__ASSIGNMENT__
According to the advice column "Ask Jules Vol. 1", in what month did Cassidy start college?

__DOCUMENT SECTION__
-- Opening Marker --
Inspired

Ask Jules Vol. 1

I absolutely love receiving all your emails! Thank you for sharing your thoughts and trusting your concerns with me. If I didn’t answer your letter this week, keep checking back because I will try to get to as many as possible.

xo
Jules

Hello!
I just started college in August and have found myself having a hard time making friends. Granted, it is only the first semester and I still have quite a while for making friends. The biggest issue I have run into is how much partying people do around here, and by partying, I mean drinking. I choose not to drink because my family has a long line of substance abuse. This puts me at a higher risk of addiction, and I have no desire to test those waters. I don’t particularly mind if other people party, but that just isn’t something I want to participate in… unfortunately that means I miss out on a lot of opportunities to connect with other people.
My friends understand and support my decision to not drink, but I can’t help but feel like I’m missing out on some rite of passage. Is there any advice you might offer to me and other students like me? Is there a way for me to connect with my peers that doesn’t involve drinking?
Thanks!
Cassidy

Cassidy,
First of all, I respect you so much for not only recognizing what doesn’t work for you but also for refusing to conform to what works for others. That takes a very strong and special person! I know what it’s like to miss out on things. Often I have to keep a very strict regimen when it comes to eating and drinking clean, plus going to sleep extra early in order to keep up with work demands. Doing what’s best for me sometimes means I’m not able to join my friends in whatever they’re doing. Like you, it used to bum me out because who wants to miss out on a good time? I quickly learned there are many other social activities that allow me to connect with others in ways that promote a healthier lifestyle. My advice for you is to be proactive and organize these alternative activities. Reach out to friends or friends of friends and invite them to join you. It may seem like all anyone wants to do is party but you’ll be surprised how many of your peers will appreciate a break from beer pong.

Some of my favorites:
• bowling is a blast whether you’re a beginner or pro
• host a pot-luck dinner party (themes are good!)
• movie night: have everyone come in pjs, bring a pillow and a blanket. You supply the film, hot cocoa, candy and popcorn (a must).
• volunteer: find an organization that hands out hot meals to homeless or collects toys for kids

Readers – if you have any other ideas for Cassidy, please leave them in the comments!
Good luck, Cassidy! Keep being you!

xo
Jules

Julianne,
So I’m 18 years old, well… I’ll be 19 tomorrow, but that’s beside the point. I’ve never had a boyfriend. I just started college and everyone seems to have had multiple partners or at least one, and here I am, single. That’s been the status of my relationship my whole life. Everyone seems to think I’m strange because I’ve never dated anyone, and honestly I get mocked and teased about it quite often. I’m just not sure what I should do or how to respond to people in this situation.
Autumn

Autumn,
Personally, I think it’s pretty cool you’ve waited for someone extra special to come along to start dating. As far as getting mocked and teased, you have two options. You can either choose not to let their words get to you, or tell your friends they’re hurting your feelings and you wish they’d stop. If you’re not ready to date, don’t date. Life is full of other experiences to be had! Whatever is meant to happen will happen when it’s supposed to. When you are ready, I suggest making a list of qualities you’re looking for in a potential partner (some of mine include: honest and trustworthy, nice to strangers, loves their family, loves DOGS! etc.). Let that list guide you through the dating world, helping you decide who is right for you. This list is going to change and grow over time, trust me!
-- Closing Marker --
__DATASET CONTENT__
-- Opening Marker --
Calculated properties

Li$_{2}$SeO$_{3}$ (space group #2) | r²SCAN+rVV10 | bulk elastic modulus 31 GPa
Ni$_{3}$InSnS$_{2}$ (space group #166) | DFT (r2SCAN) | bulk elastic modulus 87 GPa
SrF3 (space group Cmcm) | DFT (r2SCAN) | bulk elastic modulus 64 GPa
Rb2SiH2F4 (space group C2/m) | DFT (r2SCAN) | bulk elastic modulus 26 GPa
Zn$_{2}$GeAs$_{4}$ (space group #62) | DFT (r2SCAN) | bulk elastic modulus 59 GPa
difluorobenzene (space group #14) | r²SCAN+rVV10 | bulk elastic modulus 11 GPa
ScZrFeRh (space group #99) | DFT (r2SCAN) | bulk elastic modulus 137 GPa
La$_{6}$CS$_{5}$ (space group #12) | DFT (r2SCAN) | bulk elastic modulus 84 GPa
-- Closing Marker --
-- Opening Marker --
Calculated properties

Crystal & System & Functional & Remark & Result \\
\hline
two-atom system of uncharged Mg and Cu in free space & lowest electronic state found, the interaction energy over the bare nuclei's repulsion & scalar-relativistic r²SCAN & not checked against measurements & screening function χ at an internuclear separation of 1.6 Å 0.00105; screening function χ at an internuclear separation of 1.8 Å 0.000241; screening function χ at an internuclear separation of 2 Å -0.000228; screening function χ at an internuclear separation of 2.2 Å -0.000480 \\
-- Closing Marker --
-- Opening Marker --
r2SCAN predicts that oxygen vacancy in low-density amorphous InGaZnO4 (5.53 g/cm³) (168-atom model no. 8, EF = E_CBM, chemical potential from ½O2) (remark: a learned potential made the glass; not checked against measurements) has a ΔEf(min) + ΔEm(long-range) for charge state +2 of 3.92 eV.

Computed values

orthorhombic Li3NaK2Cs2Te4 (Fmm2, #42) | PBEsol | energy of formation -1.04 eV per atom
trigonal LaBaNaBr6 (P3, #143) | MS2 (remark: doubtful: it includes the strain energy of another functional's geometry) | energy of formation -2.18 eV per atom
-- Closing Marker --
__EXERCISE RESPONSE__
August